KABUL — America’s $146 billion nation-building effort in Afghanistan is ending not with a victory, but a blistering audit. In its final report to Congress, the U.S. Special Inspector General for Afghanistan Reconstruction (SIGAR) has painted a devastating portrait of the 20-year Western intervention — a campaign riddled with waste, corruption, and strategic blindness that left little lasting impact as the Taliban surged back to power.
The 99-page report, released July 30, lays bare how billions in taxpayer dollars were funneled into projects the Afghan government didn’t want, couldn’t sustain, or never used — including $26 million in border police compounds now abandoned or used as chicken coops. SIGAR concluded that Western priorities consistently overlooked governance and accountability, instead fueling a system that “rewarded corruption and punished transparency.”
“For years, SIGAR showed us where things were going wrong,” said Orzala Nemat, a senior fellow at London’s Royal United Services Institute. “But the warnings were ignored until it was too late.”

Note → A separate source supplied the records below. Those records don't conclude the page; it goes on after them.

Si 11.037 3.542 15.455
Si 1.197 8.533 15.571
Si 4.974 9.868 15.554
Si 10.139 0.054 16.65
Si 5.783 1.242 16.626
Si 0.891 3.808 16.615
Si 1.97 0.913 16.672
Si 9.376 2.408 16.681
Si 4.143 5.796 16.718
Si 7.878 6.884 16.654
Si 6.662 11.17 16.708
Si 3.191 8.877 16.804
Si 11.405 8.178 16.906
H 10.837 9.553 16.914
O 3.711 7.343 17.035
O 7.195 8.383 17.006
O 1.447 2.379 17.225
O 0.666 4.815 17.862
O 2.6 12.182 17.907
H 5.563 1.818 17.979
O 9.059 3.091 18.187
O 4.145 5.102 18.196
N 10.021 11.482 18.232
N 7.274 10.683 18.342
O 0.512 10.874 18.307
Si 7.041 8.991 18.521
N 2.98 9.465 18.452
Si 2.08 10.906 18.772
Si 8.122 6.443 18.933
O 5.546 8.725 19.045
Si 8.515 11.596 19.101
Si 11.344 10.955 19.214
O 8.051 0.978 19.315
Si 11.69 7.897 19.31
Si 0.832 5.237 19.396
O 6.68 5.841 19.386
O 0.791 6.874 19.375
O 8.094 8.064 19.372
Si 8.347 2.551 19.555
Si 4.044 8.679 19.619
Si 3.747 5.504 19.726
O 6.931 3.278 19.893
N 9.326 5.713 19.89
O 3.712 7.118 19.947
O 2.271 4.882 20.032
N 11.324 9.419 20.014
O 11.778 4.507 20.177
O 2.061 11.149 20.367
O 11.306 12.064 20.422
Si 6.412 4.695 20.501
H 9.392 6.456 20.595
O 8.877 11.048 20.586
Si 10.226 4.505 20.71
O 4.804 4.739 20.698
O 11.079 7.33 20.823
N 9.415 2.973 20.867
O 3.998 9.563 20.983
H 11.439 6.6 21.345
Si 10.133 11.637 21.479
Si 2.933 10.612 21.624
Si 10.875 8.949 21.716
O 7.253 5.048 21.85
O 10.429 5.119 22.235
O 9.384 8.399 22.18
O 3.546 11.951 22.285
O 9.609 0.664 22.357
Si 9.276 2.221 22.438
O 10.716 10.472 22.381
O 12.061 8.436 22.743
O 2.109 9.805 22.734
O 5.857 0.481 23.193
O 7.808 2.269 23.157
Si 7.031 5.704 23.318
O 10.422 2.836 23.396
O 7.447 7.264 23.45
O 5.435 5.595 23.463
Si 4.297 0.319 23.594
Si 10.982 4.339 23.555
O 0.419 4.382 23.578
Si 8.73 8.262 23.648
Si 0.977 9.166 23.678
O 2.883 5.261 23.98
Si 6.963 1.242 24.104
O 3.84 1.784 24.165
O 8.338 9.707 24.305
O 7.794 4.83 24.458
Si 4.356 5.465 24.626
H 9.666 7.599 24.557
O 1.559 8.003 24.649
O 0.426 10.323 24.645
O 7.914 0.13 24.727
Si 1.561 4.651 24.686
O 4.054 11.401 24.765
O 10.369 4.952 24.909
O 10.291 11.429 25.103
Si 8.729 11.008 25.197
O 6.139 1.978 25.325
Si 4.583 2.489 25.457
O 4.637 4.111 25.472
O 4.489 6.81 25.517
O 1.863 3.325 25.55
Si 8.931 4.638 25.603
O 1.049 5.686 25.788
Si 11.67 10.948 25.785
Si 0.933 7.263 25.945
O 5.317 9.416 25.898
O 8.956 3.142 26.235
O 11.535 7.528 26.168
Si 4.299 10.662 26.166
Si 5.248 7.886 26.467
O 0.336 12.115 26.515
O 8.689 5.667 26.801
O 6.739 7.398 26.771
O 2.939 9.995 26.762
O 8.382 10.736 26.751
N 3.726 2.083 26.916
O 11.277 9.927 26.973
Si 2.25 2.977 27.087
O 9.234 8.2 27.205
O 1.715 7.718 27.274
Si 10.827 8.427 27.305
O 4.803 11.772 27.253
Si 8.15 7.031 27.447
O 10.75 1.524 27.476
Si 9.333 2.282 27.569
H 7.221 1.329 27.744
Si 12.203 0.901 27.781
O 1.099 2.093 27.758
O 4.306 7.968 27.788
Si 2.857 8.716 27.767
N 8.19 1.051 27.852
O 2.312 4.302 28.043
Si 4.168 0.874 28.052
Si 8.42 11.558 28.142
O 9.481 3.339 28.811
O 11.338 8.052 28.78
O 9.832 11.36 28.932
O 2.903 0.441 28.968
O 5.31 1.496 29.016
O 7.95 6.812 29.024
O 7.263 10.863 29.034
H 5.122 5.644 29.187
O 2.537 9.16 29.273
N 0.179 0.155 29.36
Si 2.084 4.731 29.608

The report is equally critical of the Trump administration’s abrupt aid cuts. Key humanitarian programs — from food aid to shelters for trafficking survivors — were canceled with little warning and no explanation, according to U.S. officials cited in the report. The dismantling of USAID’s operations this year, prompted by an executive order claiming the foreign aid system was “antithetical to American values,” has left thousands of vulnerable Afghans without support.
SIGAR also raised red flags over reports of Taliban intelligence forces forcibly seizing U.S.-funded property — including military-grade equipment — as projects wound down. While U.S. agencies in Washington downplayed the claims, local partners described armed raids, staff detentions, and confiscated assets.
Former President Donald Trump, who ordered the 2021 withdrawal, has repeatedly demanded the Taliban return billions in military gear left behind. “Afghanistan is now one of the biggest sellers of U.S. weapons in the world,” Trump said earlier this year. “We want our equipment back.”
With the release of this final report, SIGAR — long regarded as a rare voice of accountability in America’s longest war — will formally shut down in September. Its last publication will attempt to draw lessons from the failures in Afghanistan, as well as other troubled interventions like Gaza and Syria.
But for many observers, the damage has already been done. “This archive is essential,” said analyst Thomas Ruttig. “But had the U.S. government listened to its own watchdog years ago, we might not be talking about failure today.”